2026-05-19

The emperor has no clothes
also, that's no emperor

.

We watched Beau Travail last night and I was able to dismiss it on Letterboxd with a jokey two-sentence review, but now twenty-four hours have passed and I’ve gone from not liking it to being personally offended by and absolutely outraged at this stupid movie.

I watched it for our film group but then I missed most of our meeting for a zoom call I had to take and thus wasn’t able to get my rant out. I’m afraid it will fester inside me unless I let it out.

Probably, I could let the sins of Beau Travail slide except it’s apparently the seventh greatest movie ever made.

So I’m obviously wrong about it’s lack of merit, but I’ve seen 2, 3, 5, 6, 8, 10, 11, and 12, and I can assure you that they are all vastly superior and much more worthy of inclusion.

But again: I’m wrong!

So let’s start talking about all the things I hate about Beau Travail, shall we?

First, the film is ugly. It’s shot poorly. It sometimes thinks it’s found an interesting framing, say, when the legionnaires are lying on the ground like a bunch of posed corpses, but it’s actually not interesting. When one of the leads is lying near-dead encrusted with salt in the middle of the desert? Don’t know how you mess up a shot like that but it had no visual interest to it. And no emotional content either.

Some graphic designer was able to take that shot and make it look much better for this poster, but in the movie it was lifeless and boring.

https://m.media-amazon.com/images/M/MV5BYzI5ZDMwMjEtZTU5MC00ZGVlLThmODctYTFmZWMwMWI0NDE1XkEyXkFqcGc@._V1_FMjpg_UX1000_.jpg

But part of the reason that scene lacked viv is probably because the scene should not have been in the movie. The film sets up a number of rules for itself in the first act. This is something all art that passes through time must do—movies, plays, novels, etc. You set up the rules and then you follow the rules. Otherwise, you break the work and it falls to pieces.

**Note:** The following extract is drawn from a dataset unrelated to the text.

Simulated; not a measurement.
{"formula": "Ba2Pd3AgIn4", "space_group": "P-4m2", "property": "optical response and colour of a metal", "method": {"name": "r²SCAN", "program": "dft", "known_error": "In our tests on 21 metals, its reflectance near 633 nm missed the measured one by 4 percentage points in the median, but by 19 to 28 in copper, TiN and AuAl₂, and in an earlier test by 38 in VN."}, "notes": ["The spectrum is that of independent particles, without local fields or spin–orbit coupling. The free electrons' damping isn't calculated, but taken as 0.1 eV. The transitions between bands are smeared by 0.1 eV, and their lifetimes, which would smooth peaks and dips, are left out.", "A reflectance is a flat surface's at normal incidence, and the colour is that of its mirror reflection in daylight. They and ε are means over polarisations. The film is free-standing and has that mean ε, and the sunlight is AM1.5G. The sphere is far smaller than the wavelength, and a value for a range is a mean over photon energy.", "The lowest plasmon is taken as the first energy at which ε₁ rises through zero with an ε₂ under 2, or under 5 if that zero is sharp. The strongest peak of energy loss can lie far higher. Over 8 eV ε₁ often grazes zero, so the plasmon can be many eV wide, and another zero could have counted. Its energy hasn't been tested against measurement."], "values": {"unscreened_plasma_energy_of_free_electrons_eV": 4.05, "least_unscreened_plasma_energy_over_polarisations_eV": 3.4, "polarisation_of_plasmon_and_onset": "across c", "lowest_plasmon_eV": 9.98, "interband_onset_eV": null, "reflectance_percent": {"450 nm": 45, "550 nm": 71, "633 nm": 70, "650 nm": 70}, "permittivity_at_633_nm": {"ε1": -13, "ε2": 13}, "interband_ε2": {"0.5 eV": 68, "0.75 eV": 39, "1 eV": 30, "1.25 eV": 31, "1.5 eV": 22, "2 eV": 12, "3 eV": 6.1, "5 eV": 4.6}, "plasmonic_quality_−ε1/ε2_at_633_nm": 0.97, "colour_CIELAB": {"L*": 86, "a*": -6, "b*": 19, "C*": 20}, "sunlight_absorbed_by_an_opaque_piece_percent": 33, "daylight_through_a_10_nm_film_percent": 40, "width_of_hyperbolic_range_eV": 0.0, "absorption_of_a_small_sphere_in_water_um2_per_um3": {"400 to 700 nm": 33, "700 to 1350 nm": 4.8}, "mean_interband_ε2_from_800_to_2500_nm": 35}, "structure": {"cell": {"a": 4.899, "c": 10.514}, "sites": [["Ba", "2g", 0, 0.5, 0.2414], ["Pd", "1a", 0, 0, 0], ["Pd", "2g", 0, 0.5, 0.6203], ["Ag", "1b", 0.5, 0.5, 0], ["In", "1c", 0.5, 0.5, 0.5], ["In", "1d", 0, 0, 0.5], ["In", "2g", 0, 0.5, 0.8777]], "relaxed_in": "r²SCAN", "starting_structure": "a calculated one from the Alexandria database"}, "ground_state": {"method": "r²SCAN", "program": "dft", "energy_above_hull_meV_per_atom": 28, "magnetic_order": "none"}, "notes_on_the_results": {"notes": ["The free electrons' plasma energy is 4.05 eV (4.3 across c and 3.4 along c). The plasmon is given for light polarised across c, where the crystal conducts best. With the transitions between bands, the lowest plasmon lies at 9.98 eV, where that polarisation's ε₁ rises through zero and ε₂, with the free electrons' part, is 1.2.", "For light polarised across c, the ε₂ of the transitions between bands is already over 1 at 0.3 eV, the lowest energy that is looked at, so no onset is given. A clear window, in which it stays under 1 just above the plasmon, is looked for only where the plasmon lies under 5 eV.", "At 633 nm, depending on the polarisation, it reflects 72% across c and 66% along c, a contrast of 6 points.", "The absorption of a small sphere of it in water has no strong, clear peak between 0.5 and 5 eV, but rises to 81 μm² per μm³ by 5 eV. The sphere's plasmon needs ε₁ near −3.5 and a small ε₂.", "From 5.25 eV to 5.75 eV, ε₁ is negative for one polarisation and positive for another, and that is the widest of several such stretches. But to count as hyperbolic it has to be larger in size than ε₂ in both, and no such range is 0.05 eV wide. Within that stretch it comes nearest at 5.40 eV, where ε is −0.66 + 4.4i across c and 0.21 + 4.0i along c."]}, "run_times": {"this_property": ["r²SCAN single point with independent-particle optics (10 atoms, 256 k-points, 128-point k-mesh for the optics, 171 bands, k·p interpolation between the k-points): 2.6 min on 4 vCPUs (AMD EPYC)."]}}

(People keep asking me as I gripe, “Don’t lots of movies break their rules?” No. Not good ones. They may surprise us. They may even seem to be breaking a rule. But always the seeming violation was set up from the beginning.

This movie not only didn’t set it up from the beginning, it insists this scene is against the rules as it’s happening.

Hhhhh.

Look: one of the potentially interesting things Beau Travail attempts is almost entirely eschewing dialogue. It’s largely wordless but much of the words we do get come from our on, single, narrating character. The film is insistent from go that we are experiencing the world of the French Legion through his point-of-view. This is the loudest, most shouted and most insistent rule the film establishes. We are in this man’s p-o-v. That’s it. So when we’re suddenly with someone else (having just been told in narration that our p-o-v never saw him again), watching him lost in the desert, I’m screaming p-o-v violation!!! at the screen. Then, mid-aside, the film again insists through narration that our p-o-v doesn’t know what happened. Then back to the aside. So…what’s happening here?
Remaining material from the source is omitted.